Booth’s stories mix contemporary issues, folklore, tradition, and elements of recent history into police crime investigations. This book includes references to cold war era nuclear warning procedures as well as modified, present day fox hunt practices (where the trappings and colour of the chase are maintained without the cruelty of killing a fox).
These things are woven around central crimes in which extra-judicial attempts to right past wrongs seemed to have played a part. How could these disparate elements of traditional and history have a bearing on the investigation of the man’s death, and how do they explain why an important witness seems to have gone into hiding, without trace?
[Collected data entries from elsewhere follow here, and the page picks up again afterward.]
Si 1.954 3.46 0.731
Si 0.026 6.89 0.719
Si 3.745 6.936 0.731
Si 9.593 10.211 0.667
Si 1.845 10.274 0.717
Si 5.599 10.334 0.688
Si 3.763 0.393 0.758
Si 5.664 3.604 0.803
Si 7.608 6.838 0.826
Si 7.58 9.152 1.33
Si 9.534 12.484 1.306
Si 7.634 2.471 1.385
Si 11.463 2.537 1.462
Si 1.893 5.72 1.48
Si 9.603 5.805 1.48
Si 11.497 9.118 1.494
Si 3.746 9.154 1.516
Si 1.861 12.512 1.452
Si 5.632 12.518 1.521
Si 5.647 5.817 1.568
Si 3.813 2.499 1.737
Si 7.615 9.154 3.736
Si 7.641 2.474 3.776
Si 11.473 2.502 3.831
Si 1.87 5.775 3.846
Si 9.583 5.804 3.836
Si 11.479 9.136 3.84
Si 1.854 12.497 3.82
Si 9.549 12.487 3.802
Si 5.682 5.822 3.902
Si 3.772 9.151 3.862
Si 5.678 12.499 3.867
Si 3.79 2.488 4.03
Si 9.552 1.369 4.597
Si 7.637 4.697 4.595
Si 1.851 8.014 4.615
Si 9.531 8.042 4.59
Si 5.711 8.058 4.625
Si 3.758 11.378 4.646
Si 7.622 11.365 4.577
Si 11.471 11.375 4.592
Si 1.826 1.365 4.66
Si 5.74 1.37 4.671
Si 3.776 4.72 4.72
Si 11.486 4.702 4.654
Si 7.633 11.364 6.95
Si 1.835 1.361 7.018
Si 5.728 1.365 7.016
Si 9.552 1.368 6.965
Si 3.781 4.713 7.049
Si 7.64 4.707 6.957
Si 11.486 4.706 7.001
Si 1.856 8.027 6.969
Si 9.544 8.041 6.965
Si 5.714 8.053 6.984
Si 3.769 11.376 7.002
Si 11.471 11.374 6.958
Si 7.643 0.239 7.768
Si 11.455 0.246 7.784
Si 3.78 0.264 7.79
Si 1.849 3.59 7.793
Si 5.725 3.597 7.768
Si 9.552 3.592 7.753
Si 3.784 6.943 7.78
Si 7.626 6.927 7.772
Si 11.476 6.935 7.762
Si 1.834 10.25 7.752
Si 5.707 10.272 7.771
Si 9.552 10.262 7.761
Si 1.855 3.594 10.14
Si 5.735 3.597 10.113
Si 9.556 3.599 10.104
Si -0.058 6.936 10.122
Si 3.787 6.933 10.127
Si 7.629 6.933 10.14
Si 1.833 10.244 10.107
Si 5.711 10.27 10.13
Si 9.559 10.267 10.132
Si 7.636 13.576 10.122
Si 11.455 13.581 10.146
Si 3.783 0.265 10.157
Si -0.086 2.482 10.895
Si 3.804 2.514 10.899
Si 7.65 2.463 10.89
Si 1.866 5.817 10.92
Si 5.697 5.807 10.92
Si 9.568 5.826 10.889
Si -0.085 9.142 10.949
Si 3.77 9.158 10.883
Si 7.637 9.164 10.923
Si 1.841 12.46 10.89
Si 5.712 12.483 10.941
Si 9.53 12.476 10.967
Si -0.078 2.485 13.239
Si 3.821 2.541 13.247
Si 7.667 2.46 13.239
Si 9.589 5.83 13.237

Rh 1.351 3.913 12.694
Rh 6.739 3.914 12.696
C 2.182 1.823 14.638
C 5.909 1.821 14.641
C 0.815 1.262 14.696
C 7.276 1.26 14.696
C -0.135 2.34 14.723
C 8.225 2.338 14.72
C 2.019 3.292 14.695
C 6.07 3.289 14.698
C 0.618 3.611 14.724
C 7.472 3.609 14.723
H 0.613 0.258 15.072
H 7.479 0.255 15.071
H -1.147 2.262 15.12
H 9.238 2.26 15.116
H 2.797 3.957 15.076
H 5.293 3.953 15.08
H 0.203 4.536 15.127
H 7.887 4.533 15.127
H 2.98 1.335 15.206
H 5.111 1.331 15.208

A slab (C10H10Rh100), relaxed in rev-vdW-DF2 with the first 50 atoms held:
120
Lattice="13.4753 0 0 -6.7377 11.67 0 0 0 25" pbc="T T F"
Rh 0 1.556 6
Rh 2.695 1.556 6
Rh 5.39 1.556 6
Rh 8.085 1.556 6
Rh 10.78 1.556 6
Rh -1.347 3.89 6
Rh 1.348 3.89 6
Rh 4.043 3.89 6
Rh 6.738 3.89 6
Rh 9.433 3.89 6
Rh -2.695 6.224 6
Rh 0 6.224 6
Rh 2.695 6.224 6
Rh 5.39 6.224 6
Rh 8.085 6.224 6
Rh -4.043 8.558 6
Rh -1.347 8.558 6
Rh 1.348 8.558 6
Rh 4.043 8.558 6
Rh 6.738 8.558 6
Rh -5.39 10.892 6
Rh -2.695 10.892 6
Rh 0 10.892 6
Rh 2.695 10.892 6
Rh 5.39 10.892 6
Rh 1.348 0.778 8.2
Rh 4.043 0.778 8.2
Rh 6.738 0.778 8.2
Rh 9.433 0.778 8.2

During this investigation, DS Fry finds herself drawn into a scenario related to her personal history where she might finally see justice done, but what will be the personal cost?
Lost River continues Fry’s story.
In the latter part of The Kill Call she was approached by a rape cold-case team who are confident of finally getting a conviction for an attack on Fry several years before. She travels to Birmingham to help with the enquiries, as a witness instead of investigator.
However the investigation doesn’t progress smoothly and it seems like someone wants the truth to remain hidden.
DS Fry tries to find out why the case has stalled again, seeking help from a paranoid ex-colleague who leads her to look for answers from a disbarred lawyer. She discovers that finding the truth is potentially not always the best outcome.
I was annoyed by the beginning of the book. Long parts of it seemed to be cut and pasted from sections of the previous book. Word for word repetition of significant slabs of text might not have been so noticeable if I’d had a break between books, but I started reading this one immediately after finishing the other. It was a laziness I didn’t expect, and the desired recapping ought to have been handled better.
While DS Fry has to follow her uncomfortable personal path, DC Cooper faces his own troubles after being present at, and unable to prevent, the drowning of a young local girl. He has flashbacks of the experience which seem to indicate the drowning wasn’t an accident, but can those apparent recurring memories be trusted?
Both Cooper and Fry, in their respective cases, discover the complications and hazards of family dysfunction and its potential to cause harm.